The Benefits of Lighting Your Garden With LEDs

by GuestPoster on January 5, 2010

Perhaps one of the best developments in lighting in recent years has been the advent of better and cheaper LED light bulbs.  LEDs differ from traditional incandescent light bulbs in that they don’t use a filament that easily breaks to create the light, they semiconductors that emit photons.  The result is a more eco-friendly, longer lasting light bulb that out performs even the compact fluorescent bulbs that green power advocates are pushing today

The traditional Edison-styled light bulbs rely on using electricity to light up a filament until it glows.  This is really an inefficient way of generating light.  By using brute force to light up the room, a whole lot of energy is lost due to heat.  In fact, much of the energy used by incandescent bulbs is released as heat, not light.  LEDs on the other hand, use semiconductors that a fine tuned to release photons.  Because of this, they only use 13 Watts, compared to the 20 Watts that incandescent bulbs use.  This means that they are close to forty percent more efficient than standard light bulbs!  Not only this, LEDs last at least twenty-five percent longer than incandescent bubs, so not only do you save on electricity, you also save on buying new bulbs.
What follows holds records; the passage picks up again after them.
First-principles data

* WTa2VC3 in R3m: r²SCAN+D3(BJ) D(E) averaged from about 0.2 eV below to about 0.2 eV above EF 0.400 states/eV per atom
* magnesium selenide (MgSe) in No. 160, +1.6% [1-100] uniaxial strain, lateral dimensions fixed: mBJ theoretical minimum vertical band gap 3.953 eV [measured: unstrained MgSe (zinc blende, F-43m): band gap 4.05 eV (300 K)]
* AgIn2NiBiSb in No. 5, at p = 4 GPa: r²SCAN D(E) averaged from about 0.2 eV below to about 0.2 eV above EF 0.438 states/eV per atom
* MgZnHg4Se4Te2 in Cm, at 4 GPa: PBEsol theoretical E_gap 0.00 eV
* Cs2KIrBr6 in No. 225: PBE0-1/3 theoretical E_gap 4.56 eV
* Hf4Nb4Ni3Pd in No. 107: PBEsol heat of formation -0.26 eV/atom
* BaCaGa in No. 129: r²SCAN+SOC D(E) averaged from about 0.2 eV below to about 0.2 eV above EF 0.635 states/eV per atom
* Mg2CdZnSe4 in No. 8, (001) in-plane biaxial strain of +1.6%: MACE-MPA-0 (machine-learned potential) volume 27.5 Å³/atom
First-principles data

According to DFT (r2SCAN), monoclinic Ga4TiO8 (space group C2/m, #12) has an electron density-of-states effective mass of 2.1 m_e, a 300 K effective density of conduction-band states NC of 7.9e+19 cm^-3, an energy of the next conduction band above the lowest one of 0.79 eV, a mh* of 5.1 m_e, a hole DOS mass mdh of 6.4 m_e and a 300 K effective density of valence-band states NV of 4e+20 cm^-3.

PET-OMat-S (machine-learned potential) predicts that TiVSi4 in Amm2 has a formation energy from the elements of -0.43 eV/atom.
GGA-PBEsol predicts that Ru2NiAl in No. 225 (at 6 GPa) has a mean atomic volume of 12.3 Å^3/atom.
GFN1-xTB (tight binding) predicts that TiS2 in No. 164 (+1.2% biaxial strain in the (0001) plane) (remark: doubtful: it relaxed to a cell whose proportions differ from the given one's by over 8%; without LO-TO splitting) has a highest-frequency Γ mode without LO–TO splitting of 308 1/cm.
GGA-PBE predicts that Ta3AlC2 in No. 194 (+1% biaxial strain in the (0001) plane) has a D(E) averaged from about 0.4 eV below to about 0.4 eV above EF of 0.234 states/eV per atom, an energy difference ΔE with respect to the unstrained lattice of 4.019 meV per atom and a mean in-plane stress (negative in compression) of 4.498 GPa.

Simulation summary

HSE06 ΔSCF on r2SCAN+rVV10 geometries predicts that a surface Ga atom (bonded to 3 O, and to C of the adsorbate; 0.8 Å below the adsorbate-free surface's top heavy atom) beside the adsorbed product of the step AlMe2* → AlMe* + Me* (earlier: AlMe3 monomer dissociates at its bond to Me) on pristine surface of amorphous InGaZnO$_{4}$ (adsorbed at a surface density of 0.86 × 10¹⁴ per cm²) (remark: its lab check passed, but had no case like this; one small patch, and a learned potential made the glass; the product may have lower forms) has a Ga 2p3/2 core-level shift with respect to the substrate line of -0.02 eV.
First-principles data

* LuRu2Si2 [I4/mmm, #139], r2SCAN lattice parameters and atomic positions: HSE06 + Boltzmann transport with a constant mean free path (remark: the same calculation in r2SCAN missed its lab check) ordinary R_H at 295 K (H ∥ a, low-field limit, negative if electron-like) 2.01 ×10⁻¹⁰ m³/C, ordinary Hall coefficient R_0 in the low-field limit (T = 295 K, H ∥ c, negative for electrons) 0.404 ×10⁻¹⁰ m³/C, ordinary R_H at 295 K (low-field limit, directional average, negative if electron-like) 1.48 ×10⁻¹⁰ m³/C
* SiH4 on GaN(0001) with 0.75 Cl per top Ga atom, molecular adsorption, coverage 0.95 nm⁻²: r²SCAN+rVV10 (remark: the slab has an unscreened polarization field) adsorbate charge state from Bader charge analysis (net charge, electron gain negative) 0.01 e, ΔE_vac on adsorption 0.00 eV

Simulation summary

With DFT (PBE), we obtain for Ca2NH (P-3m1) (+3% shear strain between [11-20] and [1-100]) an average nearest-neighbor distance of 2.457 Å, a shortest H nearest-neighbour distance of 2.696 Å and a longest H–neighbour distance in the first coordination sphere of 2.738 Å.
With r2SCAN meta-GGA, we obtain for corundum-type Mg4Ta2O9 (P-3c1) (-1.5% biaxial strain in the (11-20) plane) a cell volume per atom of 10.5 Å³/atom. Measurements on unstrained Mg4Ta2O9 (P-3c1) find a volume of 10.82 Å³/atom (diffraction).
Calculations on In2AlSb3 (P3m1, trigonal) (ε_[11-20] = +1%, uniaxial) with DFT-LDA yield a length of lattice vector a of 4.468 Å, a length of lattice vector c of 10.89 Å, a crystallographic density Dx of 5.448 g/cm^3, an average nearest-neighbor distance of 2.706 Å, a shortest In nearest-neighbour distance of 2.758 Å and a longest In–neighbour distance in the first coordination sphere of 2.787 Å.
Calculations on Ca4Ag2PbBi (R-3m) with PET-OMAD-S (machine-learned potential) yield a bulk modulus B of 40 GPa.
Calculations on Gd4Co7Ge6 (Im-3m, cubic) with PBE+U yield a net magnetic moment μ of 1.71 μB per atom.
Calculations on Li3Cl2F (I4/mmm, tetragonal) with revPBE yield an electron effective mass m* of 0.57 mₑ.
Calculations on TiTaRu2 (P4/mmm, tetragonal) with DFT (PBE) yield a wavenumber of the lowest-lying optical phonon at the Brillouin zone centre (negative if imaginary) of 120.5 cm⁻¹.
Calculations on ordered AlP0.25As0.75 (Amm2, orthorhombic) with DFT-LDA yield a cell volume per atom of 21.7 Å³/atom.
Calculations on CuInO2 (P3m1) with LDA+U yield an electronic density of states near the Fermi level (within about 0.2 eV) of 0.365 states/eV per atom and a Fermi velocity averaged over the Fermi surface of 2.002 10⁵ m/s.
With SevenNet-l3i5 (machine-learned potential), we obtain for Pb2HfTiO6 (P4/mmm, tetragonal) a bulk modulus B of 169 GPa.
Calculations on W3MoSi8 (P2/m) with vdW-DF-cx (remark: doubtful: it includes the strain energy of another functional's geometry) yield a ΔHf of -0.41 eV per atom.
Calculations on Hf5Nb3N8 (P2/m, monoclinic) (ε_[100] = -1%, uniaxial) with PET-OMAD-S (machine-learned potential) yield an energy difference ΔE with respect to the unstrained lattice of 1.092 meV per atom and a uniaxial stress (tension positive) of -3.163 GPa.
With r2SCAN meta-GGA, we obtain for Li2PdAl (F-43m, cubic) a cell volume per atom of 14.0 Å³/atom. In experiments on it, the volume is 13.72 Å³/atom (diffraction).
Calculations on Ti3Ni4 (R-3, rhombohedral) with DFT (PBE) yield an electronic density of states near the Fermi level (within about 0.4 eV) of 0.918 states/eV per atom.
Calculations on CaMg2PBi (P3m1, trigonal) (+3.6% biaxial strain parallel to (11-20), zero out-of-plane strain) with MACE-MPA-0+D3(BJ) (machine-learned potential) (remark: without LO-TO splitting) yield a top zone-centre optical mode of 273 cm⁻¹.
Calculations on GeSn5N8 (F-43m) (+3% uniaxial strain along [001]) with SCAN yield a cell volume per atom of 12.8 Å³/atom.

Computed values

At the hybrid DFT (HSE06) level, In2AlGaSe4 (space group No. 1) shows a threshold energy for strong absorption (10 per micrometer) of 1.582 eV, a reflectivity at 589 nm of 33.98 %, a n at 589 nm of 3.690, an imaginary refractive index (589 nm) of 0.599, a n at 193 nm of 1.596 and an imaginary refractive index (193 nm) of 2.199.

At the MACE-MPA-0 (machine-learned potential) level, Ba2HfSe4 (space group No. 11) (shear strain of +3.38% between the [100] and [010] directions) shows an E_strain of -0.471 meV per atom and a τ of -0.078 GPa.

According to sX-LDA, BaSc2Te4O12 (space group P-1) (-1.2% uniaxial strain along [100]) has a calculated Eg^dir of 4.615 eV and a median optical transition energy of 8.513 eV.

According to MS2, K3AlF6 (space group R-3) (remark: doubtful) has a hole conductivity effective mass (directional harmonic mean) of 8.609 mₑ.

At the DFT-PBEsol level, TaWO4 (space group No. 31) shows a V/N of 11 Å^3/atom.

At the DD-RSH-CAM level, CaTiAs2O8 (space group No. 147) shows a threshold energy for strong absorption (10 per micrometer) of 6.245 eV, a reflectivity at 589 nm of 8.805 %, a n at 589 nm of 1.844, an imaginary refractive index (589 nm) of 0.000, a n at 193 nm of 2.594 and an imaginary refractive index (193 nm) of 0.241.

At the r²SCAN+rVV10 level, Sr4AuHg3 (space group No. 25) shows a heat of formation of -0.6 eV per atom.

At the hybrid DFT (HSE06) level, RbNaMnH6 (space group No. 216) (in the unit cell of KNaMnH6) shows a calculated electronic band gap of 4.1 eV.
Simulation summary

crystal  symmetry  system  method  remark  result
MgTiIrAl  F-43m, #216  -  B1WC  -  volume 14.7 Å³/atom
GaTaO4  Cmmm, #65  -  PBEsol  -  compression modulus 206 GPa
Ti2NbCu6Al3  P4/mmm, #123  -  r2SCAN  -  net magnetic moment μ 0.15 μB per atom
AgIn3As2Te2  P-4m2, #115  -  PBEsol  -  volume 30.4 Å³/atom
Ru3AlCo3  R3m  -  PBEsol  not the ground state  theoretical density 9.806 g/cm3; ⟨d_NN⟩ 2.518 Å; a-axis length 2.631 Å; cell length c 42.95 Å; average distance from the Al site to its 12 nearest neighbors 2.622 Å
TiMo2Al2  P4/mbm, #127  -3.6% biaxial strain in the (110) plane, other dimensions held  r2SCAN  -  ⟨d_NN⟩ 2.467 Å; shortest Al–X distance (X in the first shell) 2.365 Å; maximum first-shell bond length around aluminum 2.637 Å
CdZrN2  I41/amd, #141  -  r2SCAN  -  calculated energy band gap 0.94 eV
CoCuBi3  P63mc, #186  -  SCAN+rVV10  -  calculated energy band gap 0.00 eV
Calculated properties

With r²SCAN, we obtain for GaSe (space group C2/m) a hole mass (harmonic mean over directions) of 0.321 m_e. Experimentally, GaSe (phase not stated) has a hole mass of 0.5 m_e (density-of-states, approximate value, p-type, Hall constant). Calculations on monoclinic TiTaO4 (space group P2_1/c, #14) with GGA-PBEsol (remark: doubtful: it includes the strain energy of another functional's geometry) yield a formation energy of -2.95 eV per atom. With MACE-MPA-0+D3(BJ) (machine-learned potential), we obtain for triclinic InGaP6O18 (space group P1, #1) a volume of 12.8 Å³ per atom. Calculations on tetragonal Sc3Y2N5 (space group I4/mmm, #139) with PET-OMat-S (machine-learned potential) yield a formation energy of -1.84 eV per atom. With HSE06@PBE, we obtain for orthorhombic SnSeS (space group Imma, #74) a theoretical band gap of 0.97 eV. In experiments on SnSeS (alloy, P-3m1), the band gap is 1.59 eV (nanostructure, diffuse reflectance). With DFT-LDA, we obtain for neutral Cu on the P site (Cu_{P}) in hexagonal CaCuP (space group P6_3/mmc, #194) (24-atom cell) a density of states within about 0.4 eV of the Fermi level of 0.249 states/eV per atom. With HSEsol, we obtain for the (100) surface of tetragonal AgCuO (space group P4_322, #95) (13.2 Å film) a theoretical band gap of 0.77 eV. Calculations on a two-dimensional crystal of hexagonal BN (space group P-6m2, #187) (4 layers) with r²SCAN+rVV10 (remark: doubtful) yield an ionization potential of 6.11 eV. Calculations on a Pb dopant on an In site (Pb_{In}) (next to 1 As and 3 P) in trigonal In2AlPAs2 (space group P3m1, #156) (1 in 8) with GGA-PBE yield a lattice constant a of 4.241 Å, a lattice constant c of 10.40 Å, a mean distance from the doped site to its 4 nearest neighbours of 2.756 Å and a change in volume per atom of 2.174 %. With PET-MAD-S 1.6+D3(BJ) (machine-learned potential), we obtain for the (010) surface of orthorhombic MgTa2O6 (space group Pmn2_1, #31) (11.0 Å film) a surface energy of 1.50 J/m². Calculations on the (010) surface of monoclinic Ag2PdSn (space group P2_1/m, #11) (4.7 Å film) with GGA-PBEsol yield a mean distance to the nearest neighbour of 2.726 Å, a distance between the film's outermost nuclei of 2.583 Å and a shortest distance between two atoms of 2.650 Å. Calculations on a neutral native Mo interstitial (Mo_{i}) in orthorhombic Mo2SBr2 (space group Cmcm, #63) (30-atom cell, from the pure elements) with PET-OMat-S (machine-learned potential) (remark: doubtful: it includes the strain energy of another functional's geometry) yield a formation energy of 3.34 eV.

DFT results

In₆As₅P in Cm by PET-OMat-S (machine-learned potential) -> formation energy per atom -0.23 eV per atom
MoSTe in P6₃mc by PBE+D3(BJ) -> formation energy per atom -0.60 eV per atom
InGaAlSb₂As in C2 by MACE-MPA-0 (machine-learned potential) -> formation energy per atom -0.19 eV per atom
alpha-GeSe in Pnma, sheet, 1 layer by PET-MAD-S 1.6 (machine-learned potential) (remark: doubtful: it includes the strain energy of another functional's geometry) -> formation energy per atom -0.11 eV per atom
First-principles data

Q: What does rev-vdW-DF2//r2SCAN+rVV10 give for a full inhibitor layer of aniline (bound by aniline + OH* → C6H6N* + H2O) on wurtzite-type CoO(0001) surface with a bridging OH coverage of 5.7 nm⁻² (model of the native oxide of Co) (1.40 nm² surface unit cell, packing density 3.6 molecules/nm²) (remark: r2SCAN+rVV10 missed its lab check on layers' densities and losses; the layer with a gap isn't in its best packing; this method nearly closes the oxide's gap)?
A: The ΔE for re-adding the most weakly bound molecule to the layer is -0.18 eV.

Since LEDs were first invented in the 1960s, they have progressed at an amazing rate, doubling in brightness every eighteen to twenty-four months.  Currently, the most high-tech LEDs produce around one hundred lumens per watt, while incandescent bulbs produce fifteen and compact florescent bulbs produce eighty.

All of this combines to make LED garden lighting a very attractive alternative for your home.  LEDs have improved in quality to the point where many of them now actually release better light than compact florescent bulbs do and they last almost five times longer.  Their application has also proved a boon for solar lighting fixtures, which are now more viable than ever because the LEDs in them burn brighter and with less energy than ever before.